About this Event
3550 Trousdale Parkway, Los Angeles, CA 90089
No registration required.
Dinner provided.
The event is sponsored by the USC Interfaith Council, USC Office of Religious & Spiritual Life, USC Sidney Harman Academy for Polymathic Study, and the USC Center for the Political Future.
Digital Religion and Emerging Spirituality: New Spaces for Meaning Making, Community Exploration, and Political Participation.
Technology is essential to the ways we live out as a human community and meaning-making. In the digital age, we are finding new ways to express, practice, and explore spiritual and religious identities through expanding ways to connect with others with whom we share values, interests, and a disposition toward curiosity. We are also finding new ways to be politically active in digital communities, fostering dialogue, collaboration, and activism while also navigating currents of conflicts, controversies, and misinformation. This lecture will examine some of the current trends and topics in digital religion, emerging spiritualities, and their connection to democratic participation in youth and young adults.
Dr. Elías Ortega is committed to building organizational systems in which people, especially those underrepresented in our society, can thrive. He uses the lenses of religious ethics, spirituality, and theological reflection to foster change in higher education, non-profit organizations, and religious institutions. Currently, the president of Meadville Lombard Theological School in Chicago and Professor of Religion, Ethics, and Leadership, Dr. Ortega, led cultural and institutional changes at the Unitarian Universalist Association through a three-year assessment of the barriers that maintain racial exclusion practices and inequality in the organization that resulted in recommendations for equitable practices and policies. He has also provided strategic planning and program support to community organizations, including the New Jersey Parent Caucus, a mental health and juvenile justice advocacy group, the Sila Maria Calderon Foundation, and the Drew Freedom School Initiative, a social justice program that provides non-violence resistance and community organizing.
Dr.

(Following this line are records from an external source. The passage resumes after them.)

With PBEsol + non-self-consistent spin-orbit coupling on rescaled r2SCAN geometries, we obtain for a free-standing (100) slab, 2.19 nm thick, of cubic PtAl [P2$_1$3] (18-atomic-layer slab, Al/Pt termination on both sides, each cleaved 0.92 Å above the next Al/Pt layer, in-plane current along the less conductive <100> direction at 300 K) (remark: not checked against measurements) a ballistic conductance per width G/W at -0.2 eV relative to the Fermi level of 6.62 G₀/nm, a ballistic conductance per width G/W at -0.1 eV relative to the Fermi level of 5.64 G₀/nm, a ballistic conductance per width G/W at +0.1 eV relative to the Fermi level of 5.01 G₀/nm and a ballistic conductance per width G/W at +0.2 eV relative to the Fermi level of 5.75 G₀/nm.
Calculations on a free-standing (110) slab, 1.06 nm thick, of cubic IrAl [Pm$\bar{3}$m] (5 layers of atoms, upper face decorated with ordered hydrogen adatoms (7.9 nm⁻²), J ∥ [1$\bar{1}$0], T = 300 K) with RPBE on rescaled r2SCAN geometries (remark: not checked against measurements) yield a ballistic conductance per width G/W at -0.2 eV relative to the Fermi level of 6.95 G₀/nm, a ballistic conductance per width G/W at -0.1 eV relative to the Fermi level of 6.23 G₀/nm, a ballistic conductance per width G/W at +0.1 eV relative to the Fermi level of 5.31 G₀/nm and a ballistic conductance per width G/W at +0.2 eV relative to the Fermi level of 5.13 G₀/nm.
Calculations on a free-standing (110) slab, 1.47 nm thick, of cubic rhodium aluminide [Pm$\bar{3}$m] ([001] transport, 7 ML slab, 300 K) with r²SCAN (remark: not checked against measurements) yield a ballistic conductance per unit width of 11.0 G₀/nm, a Sharvin conductance per unit cross section G$_{Sh}$/A of 0.579 ×10¹⁵ S/m², a ratio of ballistic conductance per cross-sectional area to that of the bulk of 1.23 and an electrical conductivity normalized to the bulk value for the same constant relaxation time of 1.06.
With PBEsol on rescaled r2SCAN geometries, we obtain for a free-standing (001) slab, 0.4 nm thick, of tetragonal dimolybdenum nitride [I4$_1$/amd] (6 atomic layers, 300 K, current along the more conductive in-plane <100> axis) (remark: not checked against measurements) a ballistic conductance per width G/W at -0.2 eV relative to the Fermi level of 3.16 G₀/nm, a ballistic conductance per width G/W at -0.1 eV relative to the Fermi level of 3.48 G₀/nm, a ballistic conductance per width G/W at +0.1 eV relative to the Fermi level of 5.29 G₀/nm and a ballistic conductance per width G/W at +0.2 eV relative to the Fermi level of 5.22 G₀/nm.
Calculations on a free-standing (110) slab, 3.06 nm thick, of cubic gold [Fm$\bar{3}$m] ([001] transport, 21 ML slab, 300 K) with PBEsol on rescaled r2SCAN geometries (remark: not checked against measurements) yield a ballistic conductance per unit width of 30.7 G₀/nm, a Sharvin conductance per unit cross section G$_{Sh}$/A of 0.784 ×10¹⁵ S/m², a ratio of ballistic conductance per cross-sectional area to that of the bulk of 0.888 and an electrical conductivity normalized to the bulk value for the same constant relaxation time of 0.778.
With r²SCAN, we obtain for a free-standing 3.13 nm thick (001) film of MoSi2 [I4/mmm] (24 atomic layers, both faces Si-terminated and cut 1.29 Å above the next Mo layer, 300 K, current along [110]) (remark: not checked against measurements) a ballistic conductance per width G/W at -0.2 eV relative to the Fermi level of 7.38 G₀/nm, a ballistic conductance per width G/W at -0.1 eV relative to the Fermi level of 6.38 G₀/nm, a ballistic conductance per width G/W at +0.1 eV relative to the Fermi level of 7.49 G₀/nm and a ballistic conductance per width G/W at +0.2 eV relative to the Fermi level of 7.94 G₀/nm.
With r²SCAN, we obtain for a free-standing (010) slab, 0.41 nm thick, of orthorhombic titanium disilicide [Fddd] (slab of 6 atomic planes at 300 K, two silicon-terminated surfaces, each cut 0.72 Å above the next titanium plane, current flow parallel to [10$\bar{1}$], indexed with a shortest and c longest) (remark: not checked against measurements; partly reconstructed from the ideal cut; very sensitive to the Fermi level) a ballistic conductance per width G/W at -0.2 eV relative to the Fermi level of 2.32 G₀/nm, a ballistic conductance per width G/W at -0.1 eV relative to the Fermi level of 1.98 G₀/nm, a ballistic conductance per width G/W at +0.1 eV relative to the Fermi level of 0.945 G₀/nm and a ballistic conductance per width G/W at +0.2 eV relative to the Fermi level of 1.29 G₀/nm.
Calculations on a free-standing (100) slab, 1.42 nm thick, of cubic molybdenum [Im$\bar{3}$m] ([011] transport, 9 ML slab, 300 K) with PBEsol + non-self-consistent spin-orbit coupling on rescaled r2SCAN geometries (remark: not checked against measurements) yield a ballistic conductance per width G/W at -0.2 eV relative to the Fermi level of 15.6 G₀/nm, a ballistic conductance per width G/W at -0.1 eV relative to the Fermi level of 15.4 G₀/nm, a ballistic conductance per width G/W at +0.1 eV relative to the Fermi level of 17.6 G₀/nm and a ballistic conductance per width G/W at +0.2 eV relative to the Fermi level of 17.2 G₀/nm.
{"formula": "Ag2TaNbO6", "sg": "R-3", "xc": "PBEsol", "lowest optical phonon at the zone centre (negative if imaginary) [cm⁻¹]": -106.0, "mean electronic relative permittivity": 7.675, "long-wavelength refractive index (mean over directions)": 2.770}
{"formula": "CoPtCu", "sg": "P3m1", "xc": "MACE-MPA-0 (machine-learned potential)", "remark": "not the ground state", "shear modulus (Hill average) [GPa]": 73.47, "Young's modulus (Hill average) [GPa]": 194.6, "elastic constant C11 [GPa]": 319.3, "elastic constant C12 [GPa]": 138.0, "elastic constant C13 [GPa]": 109.9, "elastic constant C33 [GPa]": 305.9}
{"formula": "Mn₃GaN (manganese gallium nitride)", "sg": "#123", "case": "on the lattice of Mn3NiN", "xc": "PBEsol", "net moment [μB per atom]": 0.00}
{"formula": "NaCa", "sg": "#123", "case": "on the lattice of SrCa", "xc": "PBEsol", "remark": "without LO-TO splitting", "top optical phonon [cm⁻¹]": 117}
{"formula": "GeSiN2O", "sg": "Cm", "case": "-3.6% biaxial strain in the (001) plane", "xc": "AM05", "calculated band gap [eV]": 4.27}
{"formula": "WSTe", "sg": "#160", "case": "+0.75% shear strain between [0001] and [1-100]", "xc": "PBE+D3(BJ)", "mean distance to the nearest neighbour [Å]": 2.522, "shortest distance from Te to its first shell of neighbours [Å]": 2.719, "longest distance from Te to its first shell of neighbours [Å]": 2.721}
{"formula": "Sb3AsSe3", "sg": "R3m", "case": "+2.4% uniaxial strain along [1-100]", "xc": "PBE+D3(BJ)", "volume [Å³ per atom]": 29.1}
{"formula": "rock-salt HfN", "sg": "Fm-3m", "case": "-3% uniaxial strain along [001], other dimensions held", "xc": "PBE", "remark": "doubtful", "energy relative to the unstrained cell [meV/atom]": 21.82}
{"formula": "TaNb4N5", "sg": "P-6m2", "case": "+0.5% biaxial strain in the (0001) plane", "xc": "PET-OMat-S (machine-learned potential)", "energy relative to the unstrained cell [meV/atom]": 1.205, "mean in-plane stress, positive in tension [GPa]": 3.476}
{"formula": "K₃TaNb₂O₉", "sg": "#99", "case": "+4.5% shear strain between [110] and [001]", "xc": "PET-OMat-S (machine-learned potential)", "shear stress [GPa]": 3.304}
{"formula": "Mn₆Pt₅Cu", "sg": "#47", "case": "-1.6% biaxial strain in the (010) plane", "xc": "PBE", "remark": "doubtful", "mean in-plane stress, positive in tension [GPa]": -1.745}
{"formula": "Pt3Se4Te2", "sg": "C2/m", "xc": "PBE", "density of states within about 0.2 eV of the Fermi level [states/eV per atom]": 0.287}
{"formula": "Li₇Pb₂", "sg": "#65", "xc": "AM05", "calculated band gap [eV]": 0.00}
{"formula": "HfZrS₂Se₂", "sg": "#164", "case": "+2% biaxial strain in the (0001) plane", "xc": "PBE+D3(BJ)", "remark": "without LO-TO splitting", "top optical phonon [cm⁻¹]": 306}
{"formula": "Sr₂Tl₂NP", "sg": "#47", "xc": "PBEsol", "calculated band gap [eV]": 0.00}
{"formula": "LaLuO₃ (lanthanum lutetium oxide)", "sg": "#156", "xc": "LAK", "remark": "doubtful: it includes the strain energy of another functional's geometry", "energy of formation [eV per atom]": -3.82}
{"formula": "Mg₃ZnSe₄", "sg": "#65", "xc": "r²SCAN", "lowest optical phonon at the zone centre (negative if imaginary) [cm⁻¹]": 53.74}
{"formula": "niccolite (nickel monoarsenide)", "case": "at 5 GPa", "xc": "PBEsol", "density of states within about 0.2 eV of the Fermi level [states/eV per atom]": 0.527, "melting point [K]": 1266, "experimental value": "NiAs (P63/mmc) at ambient pressure: melting point = 1241 K"}
{"formula": "InNaO", "sg": "P4/mmm", "xc": "MACE-MPA-0 (machine-learned potential)", "volume [Å³ per atom]": 16.7}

Ortega’s work in change management is grounded in his teaching and research in Religious Ethics, Africana Studies, Latinx Cultural Studies, and Social Movements. He received his Ph.D. and M.Div from Princeton Theological Seminary. He also holds a B.A. in Communications Arts & Sciences and Philosophy and Religion from Calvin College.
This program is open to all eligible individuals. USC operates all of its programs and activities consistent with the university’s Notice of Non-Discrimination. Eligibility is not determined based on race, sex, ethnicity, sexual orientation or any other prohibited factor.